David Campiche BA ’71
David Campiche BA ’71 pens his first novel, which follows fugitive brothers Dan and André as they evade the law through the mountains of British Columbia during the winter of 1896. Over the course of their cat-and-mouse chase, they must navigate cultural collisions as they encounter Indigenous peoples. Campiche’s thriller is grounded in meticulous research and lyrical prose. FriesenPress, 2023. 420 pages.
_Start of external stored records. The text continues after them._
First-principles data

r2SCAN run on amorphous mixed oxide of indium, gallium and zinc in the atomic proportions 3:2:1, O atom (bonded to 1 In and 2 Ga; 2.70 Å from the defect) at an O vacancy (charge +2; the missing O was bonded to 2 In and 1 Ga; nearest metals In at 2.2 Å, Ga at 2.3 Å, In at 2.6 Å, In at 3.0 Å and Ga at 3.4 Å) (remark: such values missed their lab check; a learned potential made the glass) finished: ¹⁷O NMR quadrupolar coupling parameter C_Q = 5.54 MHz, EFG asymmetry parameter η = 0.57
harmonic transition-state theory on optB88-vdW//rev-vdW-DF2 run on loss of one H atom from adsorbed BHCl to the Rh(111) surface, leaving BCl* and H* (remark: the same calculation in rev-vdW-DF2 missed its lab check on barriers; the saddle is mainly another motion than the bond's breaking) finished: lg(k_fwd/s⁻¹) at 200 °C = 12.4, lg(k_fwd/s⁻¹) at 300 °C = 12.5, lg(k_fwd/s⁻¹) at 400 °C = 12.5, log10(k_rev/s⁻¹) at 300 °C, per site at unit coverages = 4.8
r2SCAN+rVV10 run on freestanding (100)-oriented monoclinic ZrO2 (P21/c) thin film with a thickness of 6 cation layers, 2 HF adsorbed on each surface per 28 Å² cell (remark: not checked against measurements) finished: mean F–cation distance for F atoms bonded to 1 cation at the surface = 1.94 angstrom, average Bader charge q(F) at surface sites with 1 nearest-neighbour cation = -0.71 e, average bond length d_avg of surface O coordinated to 4 metal atoms = 2.19 angstrom, average Bader charge on surface O atoms bonded to 4 cations = -1.35 e, average M–OH bond length for surface OH coordinated to 2 cations = 2.15 angstrom, ⟨q_Bader⟩ of μ_2-OH at the surface = -0.66 e
PBEsol on rescaled r2SCAN geometries run on elemental ruthenium (Ru) (space group P6_3/mmc), freestanding 1.17-nm-thick (10-10)-oriented thin film, 10-atomic-layer film, two Ru-terminated surfaces, each with a first interlayer distance of 0.78 Å as cleaved, 8.7 N adatoms per nm² in an ordered array on the upper one (remark: not checked against measurements) finished: nitrogen adsorption energy ΔE_ads per adatom (referenced to ½ N2, negative if favorable, without zero-point correction) = -0.64 eV
r2SCAN+rVV10 run on T-phase (P42/nmc) Hf0.5Zr0.5O2 (110) film with 6 layers of metal ions and vacuum on both sides, hkl relative to a 3.6 Å × 3.6 Å × 5.2 Å cell, alternating Hf and Zr cation planes, each surface covered with 2 HCl per 26 Å² cell (remark: not checked against measurements; it may have no barrier to the lower form; only metastable) finished: surface energy (mean of both faces, relative to the crystal and free HCl at 0 K) = -0.01 J m⁻², energy measured from the monoclinic (P21/c) bulk and a reservoir of free HCl at 0 K = 92.4 meV per cation, [E(slab + n HCl) − E(bare slab) − n E(HCl)]/n = -1.802 eV, energy relative to the most stable structure found for this film = 88 meV per cation
HSE06 on r2SCAN+rVV10 geometries run on polar o-HfO2 with 6.25% of the cations replaced by Al and 1.56% of the O sites left vacant as compensation, zero external stress, one special quasi-random Hf30Al2O63 cell, domain-wall-free switching with interchange of the spacer and polar layers (remark: another path to the same state is lower) finished: computed bandgap energy (at the transition state) = 5.28 eV
optB86b-vdW on r2SCAN geometries run on elemental tantalum (Ta) (space group P4_2/mnm), migration of the Si interstitial (remark: not checked against measurements) finished: solution energy at the highest saddle point, relative to bulk Si = 2.30 eV
a collision-limit estimate on CCSD(T)//PBE0-D3(BJ) run on gas-phase reaction Ag(hfac)(N2) → Ag(hfac) + N2, hfac: hexafluoroacetylacetonato (remark: not checked against measurements; at the collision or kT/h limit) finished: upper limit of log10 k∞ (k∞ in s⁻¹) at 300 °C = 13.1, upper limit of log10 k∞ (k∞ in s⁻¹) at 400 °C = 13.1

Calculated properties

formula; space group; system; theory; remark; calculated band gap [eV]; lab value
3R-ZrCl2; -; -; B3LYP; it relaxed far from the starting structure; 1.98; -
Tl2SnS3; C2/m; on the r2SCAN+rVV10 structure; G0W0@r²SCAN, plus r²SCAN's shift by spin-orbit coupling; -; 1.63; band gap = 1.44 eV (monoclinic)
A15 Cr3Si; -; -; vdW-DF3-opt2; -; 0.00; band gap = 0 eV (A15, metallic, no gap)
CuNb3O8; P21/c, #14; at the r2SCAN geometry; an optimally tuned hybrid with spin-orbit coupling; -; 1.98; band gap = 1.27 eV (powder, optical absorption edge)
rhombohedral V2O3; -; -; rVV10; -; 0.00; V2O3 (phase not stated): band gap = 0.66 eV (70 K)
1T-HfTe2; -; -; LDA; -; 0.00; -
omeiite (OsAs2); -; at the r2SCAN geometry; HSE06 with spin-orbit coupling; -; 1.21; optical gap = 0.9 eV (298 K, approximate, diffuse reflectance)
PbBrF; P4/nmm, #129; -; B3LYP; it relaxed far from the starting structure; 4.31; -
RbPb2Br5; I4/mcm; on the r2SCAN+rVV10 structure; r²SCANh; -; 3.93; optical gap = 3.42 eV (polarized optical absorption edge)
CsTmCdTe3; Cmcm, #63; r2SCAN+rVV10 optimized structure; DD-RSH-CAM; 4f levels left out; 2.56; band gap = 2.01 eV (orthorhombic)
chalcopyrite AgGaTe2; -; -; vdW-DF2; -; 0.00; band gap = 1.31 eV (chalcopyrite, 300 K, direct)
LaB6; Pm-3m, #221; -; r²SCAN0; -; 0.00; -
zinc-blende AlP; F-43m; -; r2SCAN; -; 1.92; band gap = 2.45 eV (300 K, indirect)
BaAg2SnS4; I222, #23; -; SCAN; -; 0.77; band gap = 1.88 eV (orthorhombic, single crystal)
Cs2CuNbSe4; Fddd, #70; r2SCAN+rVV10 optimized structure; mBJ; -; 1.91; -
AgPd(IO3)3; P-1, #2; at the r2SCAN geometry; HSE06; -; 3.30; -
wurtzite-stannite Li2CdGeS4; -; -; r²SCAN0; -; 4.49; band gap = 3.1 eV
KH3Se2O6; Pbcn; on the r2SCAN+rVV10 structure; HSE06; -; 6.08; optical gap = 4.9 eV (single crystal, 298 K, approximate value, optical absorption edge)
K2Hg(CN)4; Fd-3m; -; PBE0; -; 8.24; -
NiO; Fm-3m, #225; cell and ions relaxed in r2SCAN+U; r²SCANh; -; 4.01; band gap = 4.3 eV (rocksalt (cubic))
Hg3AsS4Cl; P63mc; on the r2SCAN structure; r²SCAN0; -; 3.18; optical gap = 2.41 eV (taken as an indirect gap, at room temperature, from a Tauc plot of absorption, on a single crystal)
double perovskite Cs2NaFeCl6; Fm-3m; -; r2SCAN; -; 1.68; optical gap = 2.48 eV (at 90 K, by optical absorption, on a single crystal)
ZnSc2S4 thiospinel; -; at the r2SCAN geometry; QSGW; -; 2.48; optical gap = 2.1 eV (spinel, optical absorption)
Nd2Zr2O7; Fd-3m, #227; -; B3LYP; 4f levels left out; 5.55; -
NaBa2Cu3S5; C2/m, #12; -; HSE06; -; 1.70; -
BaZnOS; Cmcm, #63; at the r2SCAN geometry; G0W0@HSE06; -; 4.30; optical gap = 3.9 eV (give or take 0.3, at an unstated temperature, by diffuse-reflectance spectroscopy)
ZrSe3; P21/m, #11; -; PBE+D3; -; 0.00; optical gap = 1.2 eV (ZrSe3 type, optical absorption)
α-Mg2SiO4; -; -; PBE0; -; 7.44; band gap = 7.8 eV (forsterite)
orthorhombic SiSe2; Ibam, #72; r2SCAN+rVV10 optimized structure; mBJ; -; 2.40; SiSe2 (phase not stated): band gap = 2.4 eV
KBaB5O9; P21/c, #14; at the r2SCAN geometry; PBE0; -; 7.56; -
half-Heusler HfCoSb; F-43m; -; HSEsol; -; 1.53; -
Ag2PdO2; Immm, #71; at the r2SCAN geometry; PBEsol with its own U and V; -; 0.00; -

Computed values

At the LDA level, ScCo2Pb (Fm-3m) shows an average DOS within approximately ±0.2 eV of the Fermi level of 0.516 states/eV per atom, a Fermi velocity averaged over the Fermi surface of 3.443 10⁵ m/s, a spin polarisation near the Fermi level of 41.54 % and a largest atomic spin magnetic moment of 0.585 Bohr magnetons.
According to OFR2, TiNbCN (Pmma) has an average DOS within approximately ±0.2 eV of the Fermi level of 0.338 states/eV per atom.
At the SCAN+rVV10 level, CaPdAg₄ (F4̄3m, #216) (+0.5% biaxial strain parallel to (111)) shows an average DOS within approximately ±0.2 eV of the Fermi level of 0.253 states/eV per atom, an E_strained − E_unstrained of 0.299 meV atom⁻¹ and an average in-plane stress (σxx + σyy)/2 (tensile > 0) of 0.688 GPa.
At the PBEsol level, TiWGe2Si2 (C2) shows an average DOS within approximately ±0.2 eV of the Fermi level of 0.408 states/eV per atom, a modulus of rigidity (Hill average) of 108.3 GPa, a Young's modulus (Voigt–Reuss–Hill average) of 267.1 GPa, a ħω_p (directional average) of 3.311 eV, a ρ0λ averaged over transport directions of 18.97 10⁻¹⁶ Ω m² and a ν (Hill average) of 0.233.
At the r2SCAN level, MgZrPd₂ (P4/mmm, #123) shows an average DOS within approximately ±0.2 eV of the Fermi level of 0.690 states/eV per atom and a Fermi velocity averaged over the Fermi surface of 4.145 10⁵ m/s.
At the PBEsol level, TaVMo2 (C2/m) shows an average DOS within approximately ±0.2 eV of the Fermi level of 0.813 states/eV per atom, a Fermi velocity averaged over the Fermi surface of 5.436 10⁵ m/s, a modulus of rigidity (Hill average) of 86.16 GPa, a Young's modulus (Voigt–Reuss–Hill average) of 230.9 GPa, a ħω_p (directional average) of 7.555 eV and a ρ0λ averaged over transport directions of 6.262 10⁻¹⁶ Ω m².
According to r2SCAN, Au3Ag (P-6m2) has an average DOS within approximately ±0.2 eV of the Fermi level of 0.273 states/eV per atom, a Fermi velocity averaged over the Fermi surface of 13.37 10⁵ m/s, a ħω_p (directional average) of 8.693 eV, a free-carrier plasma energy in the ab plane of 9.220 eV, an unscreened plasma frequency along c of 7.528 eV and a ρ0λ averaged over transport directions of 8.963 10⁻¹⁶ Ω m².
According to r2SCAN, TiNiSn (P63/mmc) has an average DOS within approximately ±0.2 eV of the Fermi level of 0.886 states/eV per atom, a ħω_p (directional average) of 4.212 eV, a free-carrier plasma energy in the ab plane of 2.674 eV, an unscreened plasma frequency along c of 6.239 eV, a ρ0λ averaged over transport directions of 9.399 10⁻¹⁶ Ω m² and a bulk resistivity × MFP, basal plane of 26.47 10⁻¹⁶ Ω m².
According to LDA, Ti₆GaSn₂ (P6̄2m, #189) has an average DOS within approximately ±0.2 eV of the Fermi level of 0.827 states/eV per atom.
At the TM level, TaNb (Fd3̄m, #227) shows an average DOS within approximately ±0.2 eV of the Fermi level of 1.393 states/eV per atom and a Fermi velocity averaged over the Fermi surface of 5.439 10⁵ m/s.
According to HSE06, CaAg₂InS₄ (I4̄2m, #121) has an average DOS within approximately ±0.2 eV of the Fermi level of 0.150 states/eV per atom, a modulus of rigidity (Hill average) of 14.70 GPa, a Young's modulus (Voigt–Reuss–Hill average) of 40.40 GPa, an elastic modulus C11 of 114.6 GPa, an elastic modulus C12 of 59.30 GPa and an elastic modulus C13 of 19.78 GPa.
At the PBEsol level, CrB-type calcium monosilicide (Cmcm, #63) (-3% uniaxial deformation along [100], cell otherwise fixed) shows an average DOS within approximately ±0.2 eV of the Fermi level of 0.483 states/eV per atom, a Fermi velocity averaged over the Fermi surface of 3.888 10⁵ m/s, a ħω_p (directional average) of 3.178 eV, a ρ0λ averaged over transport directions of 23.05 10⁻¹⁶ Ω m², an E_strained − E_unstrained of 6.483 meV atom⁻¹ and a uniaxial tensile stress (negative in compression) of -3.087 GPa.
GGA-PBEsol predicts that monoclinic CsBeCl₃ (C2/m) has a lowest optical phonon at the zone centre (negative if imaginary) of 36.30 cm⁻¹, a mean electronic relative permittivity of 2.704 and a long-wavelength refractive index (mean over directions) of 1.645. r2SCAN meta-GGA predicts that orthorhombic ScAuSnS₂Se (Cmcm) has a hole mass (harmonic mean over directions) of 0.334 m_e. GAM predicts that an ultrathin sheet of rhombohedral ordered Hf₀.₂₅Zr₀.₇₅Se₂ (R3̄m) (3-layer slab) has an electron affinity of 5.0 eV. r2SCAN meta-GGA predicts that Al_Sb in famatinite (Cu₃SbS₄) (1 of 4 replaced) has a lattice constant a of 5.331 Å, a lattice constant c of 10.68 Å, a mean distance from the doped site to its 4 nearest neighbours of 2.273 Å and a change in volume per atom of -2.082 %. HSE06 hybrid DFT gives I_Se (next to 3 Cd and 1 Zn) in monoclinic Cd₃Zn₅S₅Se₃ (Pm) (1 of 6 replaced) (remark: doubtful: it includes the strain energy of another functional's geometry) a substitution energy of 2.1 eV. HSE06 hybrid DFT gives neutral V_Zr (site 2 of 2) in monoclinic Zr₃Ta₅C₈ (C2/m) (48-atom supercell, elemental reference states) (remark: doubtful: it includes the strain energy of another functional's geometry) a formation energy of 6.8 eV. OFR2 gives rhombohedral Ag₅In (R32) a density of states within about 0.4 eV of the Fermi level of 0.288 states/eV per atom. GGA-PBEsol gives a (100)-oriented surface of tetragonal MgCd₄S₃Te₂ (I4̄m2) (d_slab = 4.3 Å) a surface energy of 0.3 J/m2. r2SCAN meta-GGA gives neutral Li_Cd (site 3 of 3) in monoclinic RbLiCd₃O₄ (Cm) (simulation box of 27 atoms) a net spin moment of the cell of 1 μB and a largest spin moment on one atom of 0.434 μB. HSE06 hybrid DFT predicts that a (101̄1)-oriented surface of rhombohedral Ag₄In (R3̄m) (d_slab = 10.3 Å) has a work function of 3.9 eV. HSE06 hybrid DFT gives chalcopyrite cadmium silicon diarsenide a volume of 24 Å³/atom. r2SCAN meta-GGA predicts that triclinic Ni₅Sb₂ (P1̄) has a lattice constant a of 5.402 Å, a lattice constant b of 6.077 Å and a lattice constant c of 6.961 Å.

David Campiche BA ’71 writes: “Our backyard is Willapa Bay, Washington. My lovely wife, Laurie Anderson, has remained my partner in life–and in our country inn–for 40 years. The inn [known as the Shelburne Hotel], which has been in constant business since 1896, has received many awards, both regionally and nationally. We recently leased the inn, but we still run a stunning, but smaller, B&B called China Beach Retreat at the mouth of the Columbia River. It sits at the westerly end of the Lewis and Clark National Historic Trail. As William Clark said, ‘Ocean in view! Oh! The joy!’ When not running this beautiful property, I write a monthly column for the Daily Astorian and have remained loyal to my artwork as a potter and sculptor. I met artist Toshiko Takeazu on the college’s New York program in in 1970, and she changed my life. So did professors Ken Shores and John Brown. Pottery and the art of clay form has become a zen pursuit, a raison d’etre. This past summer, I had a retrospective show at the Columbia Pacific Heritage Museum in Ilwaco, Washington. Many of my poems have been published, and I am finishing up my first novel. Meanwhile, I remain active in regional environmental issues. Laurie and I have three sons and a cat. I love the fact that life is as complex as a good pinot noir. There are a number of classmates that I haven’t heard from since graduation. I hope they might reach out. I toast good friendships, and hope to visit with you soon.”